> [EXERCISE DIRECTIONS]:
Use the forum thread on bachelorette parties to answer these questions.
1. Where did the researchers conduct their research?
2. In which newspaper did Laurie Essig and Vincent Jones II write about the parties?
3. In what month and year was the pic mentioned after "SF Bay Area" taken?

> [DOCUMENT PASSAGE]:

LGBT
Related: About this forumScience says bachelorette parties are destroying LGBTQ safe spaces
While gay men have long complained about straight women holding bachelorette parties in gay bars, two researchers say that the celebrations are a form of hetrification that is actively destroying LGBTQ safe spaces.
Two researchers Laurie Essig, a professor of gender, sexuality, and feminist studies at Middlebury College in Vermont, and Vincent Jones II, a professor of community health at York College in New York wrote in The Boston Globe that the bachelorette parties held mostly by white women in queer spaces, often seek a drunken night out without the worry of harassment and assault from heterosexual men.
These parties can generate lots of money for queer venues and drag queens. However, after conducting research in Provincetown, Massachusetts, the researchers found that these parties can also destroy queer safe spaces that LGBTQ communities have long sought to establish. The researchers call this process hetrification.
What is hetrification?
Like gentrification, hetrification occurs when people feel privileged to take over the spaces of others
and buy space in a queer venue, Essig and Jones wrote.
more...
Leave it to LGBTQNation to shit all over its own article about how gay men are treated in our spaces to shift to what monsters we are, and even reference another article that doesn't back up any of their goddamned assertions in that last paragraph. Still, this article demonstrates what some gay men are feeling...gay erasure (and not the cool band).
Hugh_Lebowski
(33,643 posts)Seriously?
Bottom-line, the owners of these places want the money, and they're not '(y)our spaces'. Matter of fact, these ladies help keep those spaces open.
Honestly this is taking the hand-wringing to a really questionable level.
MHO, as a hetero-flex dude who grew up in the SF Bay Area ... pic I took in June 2022 ...
Behind the Aegis
(54,854 posts)Do NOT tell me, or any other GLBT person here, we are "wringing our hands". Furthermore, Gay and Lesbian bars have existed for centuries, and somehow managed to do it WITHOUT bachelorette parties, so do not assert they are keeping OUR spaces open!
Do not come into this group and 'splain what is a threat to OUR community nor tell any of US how we should feel.
Reread your comments and ask yourself, "was there a more appropriate way to express myself in this GROUP"?
Hugh_Lebowski
(33,643 posts)But these girls aren't there to 'turn you straight', they're their because gay guys tend to be polite, sweet, fun to be around, not to mention cute!

> [MATERIAL SHOWN]:
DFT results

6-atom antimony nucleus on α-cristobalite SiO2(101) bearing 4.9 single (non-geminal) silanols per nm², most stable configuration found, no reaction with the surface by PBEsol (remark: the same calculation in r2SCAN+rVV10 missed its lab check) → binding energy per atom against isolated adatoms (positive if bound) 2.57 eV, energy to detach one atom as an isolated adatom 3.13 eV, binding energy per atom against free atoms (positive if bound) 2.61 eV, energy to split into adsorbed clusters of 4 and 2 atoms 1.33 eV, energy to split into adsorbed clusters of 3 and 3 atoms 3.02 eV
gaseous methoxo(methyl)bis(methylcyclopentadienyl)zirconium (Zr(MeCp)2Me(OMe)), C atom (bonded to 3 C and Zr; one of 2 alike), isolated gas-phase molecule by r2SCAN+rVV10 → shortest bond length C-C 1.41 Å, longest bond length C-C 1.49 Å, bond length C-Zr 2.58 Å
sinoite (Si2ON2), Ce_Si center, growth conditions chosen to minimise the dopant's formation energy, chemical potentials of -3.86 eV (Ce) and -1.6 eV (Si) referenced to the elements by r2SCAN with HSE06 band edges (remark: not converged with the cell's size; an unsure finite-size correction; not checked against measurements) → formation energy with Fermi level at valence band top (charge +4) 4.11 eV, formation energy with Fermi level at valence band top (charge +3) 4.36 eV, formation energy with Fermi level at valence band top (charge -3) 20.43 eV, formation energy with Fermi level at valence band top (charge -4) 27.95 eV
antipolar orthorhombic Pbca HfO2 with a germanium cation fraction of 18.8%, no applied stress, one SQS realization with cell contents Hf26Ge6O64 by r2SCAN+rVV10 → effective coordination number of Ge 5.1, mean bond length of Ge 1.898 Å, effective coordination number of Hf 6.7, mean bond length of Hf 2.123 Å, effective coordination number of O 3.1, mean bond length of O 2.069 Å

> [ANSWER SECTION]:
1. The researchers conducted their research in Provincetown, Massachusetts.
2. They wrote about the parties in The Boston Globe.
3. The pic was taken in June 2022.